PH: Does that inform how you approach a design project?
Years ago I felt more comfortable with the zapping approach. I don’t think I’m such a big zapper anymore.
PH: How would you describe your process now?
Today I’m much more interested in focusing in instead of focusing out. Zapping philosophy kind of looks everywhere.
PH: That’s interesting because without giving too much away, you described your design for Paperhouses as a “sanctuary” which would speak to that inward focus. Can you tell me more about that?
That project is… it’s like an experiment. That’s why the name is “imaginary house.” It’s a very personal project. Like I said before we’re mostly interested in solving problems at our office. That project defies that description a bit. It’s a product of personal passion or obsession. In this case, for courtyards. I’m obsessed with courtyards.
It is version number whatever it is, of my obsession with that typology; about the values and spatial possibility of this otherwise timeless typology. Courtyards have been around forever but they fascinate me nonetheless because you can still continue to play around with them; continue to re-interpret them and find interesting solutions.
PH: Have you re-interpreted any of your own past work?
Re-interpretation is something I feel very comfortable with. I have no interest in re-inventing anything. There's this phrase by Jorge Luis Borges that says if someone thinks they’ve invented something he’s either being naive or they need to go back and check the history books. I feel very comfortable thinking myself as a part of the craftsmanship that is architecture, and building on previous work that’s been done before; being very analytical about it and drawing from that and growing. We’re not in the business of doing anything that’s new.
PH: How would you like your architecture to imbue an idea, or do you want to communicate anything to the general public, for that matter?
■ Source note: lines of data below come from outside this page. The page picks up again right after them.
First-principles data

## amorphous InGaZnO4 of low density (5.24 g/cm³), O atom (bonded to 1 Ga and 2 Zn; 2.72 Å from the defect) at an O vacancy holding one H (charge -1; as H on metal; the missing O was bonded to 2 Ga and 1 Zn; nearest metals Ga at 2.0 Å, Ga at 2.2 Å, In at 2.6 Å, Zn at 2.6 Å and Ga at 3.3 Å)
r2SCAN meta-GGA results
remark: not checked against measurements; a learned potential made the glass; it may ionize in a larger cell; metals trap two of the electrons, and in HSE06 such forms are almost never as stable as charge +1; without the cell's charged background, about 0.2 eV higher per unit of positive charge; with the core hole its sign may differ
initial-state O 1s binding-energy shift (relative to its element's mean in the defect-free film): 0.01 eV
initial-state O 1s binding-energy shift (relative to the same atom without the defect): 0.16 eV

DFT results

Task: estimate the SevenNet-l3i5 (machine-learned potential) result for the (100) surface plane of LaRhNiSnSb in P4/nmm (4.4 Å film).
Answer: E$_{surf}$ 0.79 J m-2

Task: estimate the HSEsol result for the (110) surface plane of americium monophosphide (AmP) in Fm-3m (10.0 Å film) (remark: doubtful: it includes the strain energy of another functional's geometry).
Answer: E$_{surf}$ 0.93 J m-2

Task: estimate the BEEF-vdW result for the (100) surface of ZrNb2C2 in Immm (8.1 Å film) (remark: doubtful: it includes the strain energy of another functional's geometry).
Answer: E$_{surf}$ 3.15 J m-2

Task: estimate the BLYP result for the (001) surface plane of CrNi$_{2}$ in I4/mmm (10.7 Å film) (remark: doubtful: it includes the strain energy of another functional's geometry).
Answer: E$_{surf}$ 1.58 J m-2

Q: What does N12 give for the (10-11) surface plane of SrAg$_{2}$Te$_{2}$ in P-3m1 (3.5 Å film) (remark: doubtful: it includes the strain energy of another functional's geometry)?
A: The E$_{surf}$ is 0.21 J m-2.

Task: estimate the r2SCAN result for the (11-20) surface plane of V$_{2}$GaC MAX phase (4.4 Å film).
Answer: E$_{surf}$ 2.55 J m-2

Task: estimate the BEEF-vdW result for the (11-20) surface plane of LaPt$_{2}$Ga in P6$_{3}$/mmc (10.9 Å film) (remark: doubtful: it includes the strain energy of another functional's geometry).
Answer: E$_{surf}$ 1.07 J m-2

Q: What does SOGGA give for the (100) surface of YCuS2 in Pnma (19.9 Å film) (remark: doubtful: it includes the strain energy of another functional's geometry)?
A: The E$_{surf}$ is 0.57 J m-2.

I would certainly love to think that our work, in concrete terms, makes for a better place, or better setting for the people that live in it. Much more in those terms than merely artistic. We’re happy to look back at our work and ask ourselves “what has it done for that specific case?” We’re very interested in budget and planning. All those kinds of things that usually set back architecture? We’re happy to deal with it.